I've thought about it. Posix only requires saving the statuses of the last
CHILD_MAX asynchronous pids. The bash code has traditionally saved
the statues of the last `ulimit -u' processes, regardless of whether
they're asynchronous. I changed the bash development version to save
only asynchronous jobs to the bgpids list about a month ago.
>
> b) create hash map containing the IDs to decrease the search time. We
> still need to maintain linked list to know which PID is oldest (to be
> removed). The linked list might benefit from being double linked one
> so that we are able to remove elements without traversing it again.
http://lists.gnu.org/archive/html/bug-bash/2015-04/msg00075.html
We'll see if the change to save only asynchronous pids makes enough of
a difference. I've attached that patch if you want to look at it; line
numbers will certainly vary.
> c) some means to clear the 'bgpids' list during runtime.
`wait' with no arguments discards all saved status values.

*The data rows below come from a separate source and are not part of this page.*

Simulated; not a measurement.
{"formula": "Tl2US2Br4", "space_group": "C2/m", "property": "refractive index and optical absorption", "method": {"name": "r²SCAN with spin–orbit coupling, by independent particles, with the shift that would give HSE06's gap without the coupling, and without excitons, local fields or phonons", "program": "dft", "known_error": "In our tests it missed 15 measured gaps of compounds of Tl, Pb or Bi by 0.4 eV on average, mostly too low, and eight refractive indices were 4% too high."}, "notes": ["Each transition is smeared by 0.1 eV, which limits how well an onset is placed.", "In our tests on five halides of Tl or Pb, HSE06's gap with the coupling was 0.4 to 1.0 eV narrower than the measured one.", "The remaining notes are on the crystal's structure and ground state.", "Where empty 5f levels set the gap, that in r²SCAN+rVV10 can be far narrower than a hybrid functional's, and we haven't tested it against measurement.", "With spin–orbit coupling a gap in r²SCAN+rVV10 is usually too narrow, so it needn't be nearer the real one than the gap without."], "caution": "Some of these results are doubtful; see the notes after them.", "structure": {"cell": {"a": 12.373, "b": 7.365, "c": 7.64, "beta": 127.49}, "sites": [["Tl", "4i", 0.2435, 0, 0.7699], ["U", "2a", 0, 0, 0], ["S", "4i", 0.2354, 0, 0.1721], ["Br", "8j", 0.0379, 0.2574, 0.2926]], "relaxed_in": "r²SCAN+rVV10", "starting_structure": "a calculated one from the Alexandria database"}, "values": {"refractive_index_at_long_wavelengths": 2.27, "electronic_permittivity": 5.17, "refractive_index_at_589_nm": 2.47, "refractive_index_at_589_nm_by_polarisation": {"along b": 2.36, "nearly perpendicular to the ab plane": 2.43, "at 10° from a": 2.61}, "birefringence_at_long_wavelengths": 0.203, "birefringence_at_589_nm": 0.251, "abbe_number": null, "onset_of_direct_absorption_at_1_per_μm_eV": 2.33, "onset_above_band_gap_eV": 0.11, "onset_of_direct_absorption_at_10_per_μm_eV": 3.26, "direct_absorption_at_589_nm_per_μm": 0, "efficiency_of_an_ideal_solar_cell_0.5_μm_thick_by_direct_absorption_percent": 14.7}, "ground_state": {"method": "r²SCAN+rVV10", "program": "dft", "energy_above_hull_meV_per_atom": 129, "magnetic_order": "none"}, "notes_on_the_results": {"notes": ["Every transition is moved up by 1.28 eV, which without the coupling would make the least direct gap 2.57 eV, as in HSE06. The coupling narrows r²SCAN's least direct gap by 0.24 eV, to 1.05 eV, which the shift makes 2.33 eV. It narrows r²SCAN's band gap by 0.24 eV, and the same change turns the 2.46 eV in HSE06 into 2.22 eV.", "The polarisations' onsets lie close together: their spread, from where one reaches 1 per μm to where all do, is 0.01 eV.", "Up to 9 eV, the mean ε₂, smoothed by 0.1 eV, has peaks of 1.4 at 2.7 eV, 3.5 at 4.2 eV and 7.2 at 6.6 eV.", "The mean index rises by 0.2124 from 656 to 486 nm, for an Abbe number of 6.9, which doesn't count, since the crystal absorbs at or near those wavelengths.", "Sunlight (AM1.5G) offers 10.3 mA/cm² above the band gap of 2.22 eV, of which a film 500 nm thick on a mirror, with no reflection at its front, absorbs 8.4 by direct transitions. With only the radiative loss of a perfect absorber with that gap, a film's efficiency would be 14.7%. That is as uncertain as the absorption near the edge.", "Without the coupling, by the same functional and shift, absorption would reach 1 per μm at 2.68 eV, which is 0.22 eV above its band gap of 2.46 eV; the index at 589 nm would be 2.41; a film's efficiency would be 9.0%.", "With an empty 5f shell, the real absorption can begin far under HSE06's gap. UO₃'s begins about 1 eV under it (Wei et al., Chem. Sci. 16, 6744, 2025), and uranyl salts absorb from 2.5 eV (Skrodzki et al., Sci. Rep. 8, 11629, 2018), though our HSE06 gives UO₂F₂ a gap of 5.0 eV. The shift exceeds the unshifted direct gap with the coupling, so the strength of the absorption near the edge is uncertain. r²SCAN misplaces the f levels of uranium, so the transitions from or to them are unreliable."]}, "run_times": {"this_property": ["r²SCAN single point, 2 runs (9 atoms): 12 s (36 k-points) and 23 s (144 k-points) on 4 vCPUs (Intel Xeon).", "r²SCAN single point with band energies, 3 runs (9 atoms, 36 k-points): from 17 s (bands at 28 k-points) to 25 s (bands at 78 k-points) on 4 vCPUs (Intel Xeon), summing to 60 s.", "HSE06 single point with band energies (9 atoms, 60 k-points, bands at 6 k-points): 2.3 min on 16 vCPUs (Intel Xeon).", "r²SCAN+SOC single point with band energies (9 atoms, 36 k-points, with a search for the band edges over many further k-points): 21 s on 16 vCPUs (Intel Xeon).", "r²SCAN+SOC single point with independent-particle optics (9 atoms, 60 k-points, 1,620-point k-mesh for the optics, 122 empty bands): 11 min on 32 vCPUs (AMD EPYC).", "r²SCAN single point with independent-particle optics (9 atoms, 60 k-points, 1,620-point k-mesh for the optics, 101 bands): 64 s on 16 vCPUs (Intel Xeon).", "r²SCAN single point with independent-particle optics (9 atoms, 4×4×4 k-mesh, 101 bands, k·p interpolation between the k-points): 70 s on 4 vCPUs (Intel Xeon).", "Together these used 6.8 vCPU-hours."]}}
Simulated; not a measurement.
{"formula": "RhH2F6", "space_group": "C2/c", "property": "refractive index and optical absorption", "method": {"name": "r²SCAN+rVV10 by independent particles, moved to HSE06's gap, without excitons, local fields, phonons or spin–orbit coupling", "program": "dft", "known_error": "We have no test on magnets, and in our tests on 54 other crystals with direct gaps over 1.2 eV, it missed the refractive index measured below the gap by 3% on average."}, "notes": ["The onsets share the error of HSE06's gap. In our one test on a magnet of a 4d or 5d metal HSE06's gap was about 2 eV wider than the measured one, and in 44 magnetic insulators of 3d metals it missed by 0.7 eV on average.", "Coordinates of k are in the reciprocal axes of the conventional cell.", "The remaining notes are on the crystal's structure and ground state.", "Without a U, the gap in r²SCAN+rVV10 of a compound with moments on an open d shell can be several times too narrow.", "r²SCAN+rVV10 can choose the wrong magnetic order, or give one to a crystal that really has none."], "caution": "Some of these results are doubtful; see the notes after them.", "values": {"refractive_index_at_long_wavelengths": 1.68, "electronic_permittivity": 2.84, "refractive_index_at_589_nm": 1.76, "refractive_index_at_589_nm_by_polarisation": {"at 36° from a": 1.62, "along b": 1.79, "at 29° from c": 1.86}, "birefringence_at_long_wavelengths": 0.176, "birefringence_at_589_nm": 0.233, "abbe_number": null, "onset_of_direct_absorption_at_1_per_μm_eV": 2.5, "onset_above_band_gap_eV": 0.0, "onset_of_direct_absorption_at_10_per_μm_eV": 4.2, "direct_absorption_at_589_nm_per_μm": 0, "efficiency_of_an_ideal_solar_cell_0.5_μm_thick_by_direct_absorption_percent": 7.8}, "structure": {"cell": {"a": 9.557, "b": 8.408, "c": 5.04, "beta": 97.51}, "sites": [["Rh", "4e", 0, 0.0965, 0.25], ["H", "8f", 0.1336, 0.4762, 0.803], ["F", "8f", 0.1081, 0.081, 0.6112], ["F", "8f", 0.1178, 0.2421, 0.1254], ["F", "8f", 0.1365, 0.4354, 0.6296]], "relaxed_in": "r²SCAN+rVV10", "starting_structure": "a calculated one from the Alexandria database"}, "ground_state": {"method": "r²SCAN+rVV10", "program": "dft", "energy_above_hull_meV_per_atom": 51, "magnetic_order": "ferromagnetic", "kind_of_order_is_decided_in_this_method": false}, "notes_on_the_results": {"notes": ["Every transition is moved up by 1.69 eV, which makes the least direct gap 2.50 eV, as in HSE06. That is also its band gap.", "The transition across r²SCAN+rVV10's least direct gap, at the zone-boundary point k = (1, 0, 0), is forbidden or nearly so: its Kane energy 2|p|²/m is under 0.01 eV. No transition at that point up to 3.0 eV higher has a mean Kane energy of 1 eV.", "Some polarisation reaches 1 per μm at 2.50 eV, but from 2.95 to 4.04 eV none does, and only at 4.24 eV do they all. The first polarisation lies at 10° from c and the last along b, 90° apart. In between, the strongest absorption falls back to 0.00 per μm, at 3.08 eV.", "Up to 10 eV, the mean ε₂, smoothed by 0.1 eV, has 6 peaks, of which the lowest in energy and the most prominent are 0.75 at 2.7 eV, 2.1 at 4.4 eV, 1.3 at 7.1 eV and 7.0 at 8.4 eV.", "The mean index rises by 0.2304 from 656 to 486 nm, for an Abbe number of 3.3, which doesn't count, since the crystal absorbs at or near those wavelengths.", "Sunlight (AM1.5G) offers 6.1 mA/cm² above the band gap of 2.50 eV, of which a film 500 nm thick on a mirror, with no reflection at its front, absorbs 3.9. With only the radiative loss of a perfect absorber with that gap, a film's efficiency would be 7.8%. That is as uncertain as the absorption near the edge.", "The shift exceeds the gap that it corrects, so the strength of the absorption near the edge is uncertain. Where that absorption is strong, the index is uncertain too, even at long wavelengths. In a magnet one shift for all transitions is crude, and those within an ion's own shell, which colour many such crystals, are missing. Local fields would lower the index and the absorption most for light polarised perpendicular to its chains.", "A weaker band lies below the main absorption, and the onset at 1 per μm may be either's.", "The remaining notes are on the crystal's structure and ground state.", "The magnetic order is undecided, since the lowest states are too close to rank with confidence.", "The ground state leaves out spin–orbit coupling, which is strong on Rh, and can change or remove the moments, and with them the order and any gap."]}, "run_times": {"this_property": ["HSE06 single point with band energies (18 atoms, 36 k-points, bands at 6 k-points, spin-polarised): 57 s on 16 vCPUs (Intel Xeon).", "r²SCAN+rVV10 single point with independent-particle optics (18 atoms, 192 k-points, 48-point k-mesh for the optics, 120 bands, k·p interpolation between the k-points, spin-polarised): 52 s on 16 vCPUs (Intel Xeon).", "r²SCAN+rVV10 single point with independent-particle optics (18 atoms, 192 k-points, 1 k-point for the optics, 33 empty bands, spin-polarised): 41 s on 16 vCPUs (Intel Xeon).", "Together these used 40 vCPU-minutes."]}}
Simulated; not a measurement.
{"formula": "POBr3", "space_group": "Pnma", "property": "relaxed structure and formation energy", "method": {"name": "r²SCAN+rVV10", "program": "dft", "known_error": "On crystals of molecules or chains in our tests, it missed measured formation enthalpies by 0.07 eV per atom and volumes by 3% on average. Its competing phases and elements may have used any of our builds. Put on one zero, their energies agreed within 0.13 meV per atom in nine of ten, but about one magnetic run in fifty ended in another state."}, "notes": ["A learned potential took the relaxation's first steps, and DFT finished it. No distortion of lower symmetry was looked for, except any that an order of spins or orbitals brings, so the crystal may be unstable against one.", "The hull is built from a list of measured and predicted phases of these elements, in the same method. Most of those were relaxed by a learned potential and then loosely by DFT, which in a few left the potential's cell as it was.", "The cohesive energy is relative to free atoms, and not to free molecules.", "A label such as Br1 counts that element's sites, in the structure's order.", "In a crystal of molecules, the gap in r²SCAN+rVV10 was typically 35 to 45% narrower than by G₀W₀ in our tests."], "values": {"formation_energy_eV_per_atom": -0.852, "energy_above_hull_meV_per_atom": 3, "cohesive_energy_eV_per_atom": 3.02, "band_gap_eV": 3.51, "gap_is_direct": false, "least_direct_gap_eV": 3.56, "density_g_per_cm3": 3.49, "volume_Å3_per_atom": 27.25, "magnetic_order": "none", "dimensions_of_bonding": 0, "is_polar": false, "nearest_neighbours_Å": {"P–O": 1.47, "P–Br": 2.17}, "neighbours": {"P": "1 O at 1.47 Å and 3 Br (1 at 2.17 and 2 at 2.18 Å)", "O": "1 P at 1.47 Å", "Br1": "1 P at 2.17 Å", "Br2": "1 P at 2.18 Å"}, "lowest_mixture_of_other_formulas": [{"formula": "PBr5", "space_group": "Pbcm", "share_of_atoms": 0.72, "formation_energy_eV_per_atom": -0.347, "structure_is_from": "the Materials Project"}, {"formula": "P2O5", "space_group": "Pnma", "share_of_atoms": 0.28, "formation_energy_eV_per_atom": -2.163, "structure_is_from": "the Materials Project"}], "energy_above_that_mixture_meV_per_atom": 3}, "measured": ["Measured at an unlisted temperature: a = 9.467 Å, b = 9.938 Å and c = 6.192 Å (Templeton and Templeton, Acta Crystallographica B 27, 1678, 1971; COD 2106216). The relaxed volume is 6.5% smaller. In the measured cell, the relaxed fractional coordinates put every atom within 0.20 Å of its measured place.", "The measured melting point is 329 K (quoted by Wikipedia).", "Measured on POBr3 (phase not stated): density 3.428 g/cm³ (90 K).", "Measured on POBr3 (phase not stated): density 3.342 g/cm³ (194 K).", "Measured: formation enthalpy -458.6 kJ/mol (298.15 K).", "Measured: formation enthalpy -109.6 kcal/mol (298 K).", "Measured: volume 29.13 Å³/atom (diffraction)."], "structure": {"cell": {"a": 9.135, "b": 9.71, "c": 6.143}, "sites": [["P", "4c", 0.1954, 0.25, 0.1316], ["O", "4c", 0.3406, 0.25, 0.0292], ["Br", "4c", 0.0186, 0.25, 0.8949], ["Br", "8d", 0.1574, 0.0716, 0.3389]], "relaxed_in": "r²SCAN+rVV10", "before_relaxation": {"source": "a measured one from the Crystallography Open Database", "space_group": "Pnma", "cell": {"a": 9.467, "b": 9.938, "c": 6.192}, "sites": [["P", "4c", 0.1898, 0.25, 0.1201], ["O", "4c", 0.326, 0.25, 0.006], ["Br", "4c", 0.0199, 0.25, 0.8904], ["Br", "8d", 0.1531, 0.079, 0.3201]]}}, "notes_on_the_results": {"notes": ["Its volume ends 6% smaller than in the measured structure from which it began. The calculation leaves out thermal and zero-point expansion.", "The strongest bonds, judged by their lengths, form separate POBr₃ groups, and the shortest contact between those is O–Br at 3.07 Å.", "The formation energy is relative to black P (measured enthalpies usually start from red P or else from white P, which lies higher), O₂ molecules and solid Br₂.", "No other structure of this formula was found to lie lower.", "No moments survive from a start with parallel spins.", "The band gap is indirect, from a point near k = (0, 0, 0.26) to Γ. At their nearest, the two edges' k-points lie 0.27 Å⁻¹ apart. The least direct gap lies at a point near k = (0, 0, 0.33). Here k is in the reciprocal axes of the conventional cell."]}, "run_times": {"relaxation_and_ground_state": ["r²SCAN+rVV10 single point (20 atoms, 16 k-points, spin-polarised): 30 s on 4 vCPUs (Intel Xeon Platinum 8488C).", "r²SCAN+rVV10 relaxation, 2 runs (20 atoms): 14 s (72 k-points, 2 steps) and 2.1 min (16 k-points, 7 steps) on 4 vCPUs (AMD EPYC).", "r²SCAN+rVV10 single point with band energies, 2 runs (20 atoms, 16 k-points): 9 s (bands at 19 k-points) and 12 s (bands at 58 k-points) on 16 vCPUs (AMD EPYC).", "Together these used 17 vCPU-minutes."]}}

http://pubs.opengroup.org/onlinepubs/9699919799/utilities/wait.html#tag_20_153
`disown -a' will also work.
Chet
--
``The lyf so short, the craft so long to lerne.'' - Chaucer
``Ars longa, vita brevis'' - Hippocrates
Chet Ramey, ITS, CWRU [email protected] http://cnswww.cns.cwru.edu/~chet/
*** bash-20150410/jobs.c 2015-04-17 14:32:17.000000000 -0400
--- bash-20150417/jobs.c 2015-04-15 21:28:08.000000000 -0400
***************
*** 1044,1051 ****
return;
! if ((dflags & DEL_NOBGPID) == 0)
{
proc = find_last_proc (job_index, 0);
- /* Could do this just for J_ASYNC jobs, but we save all. */
if (proc)
bgp_add (proc->pid, process_exit_status (proc->status));
--- 1044,1050 ----
return;
! if ((dflags & DEL_NOBGPID) == 0 && (temp->flags & (J_ASYNC|J_FOREGROUND)) == J_ASYNC)
{
proc = find_last_proc (job_index, 0);
if (proc)
bgp_add (proc->pid, process_exit_status (proc->status));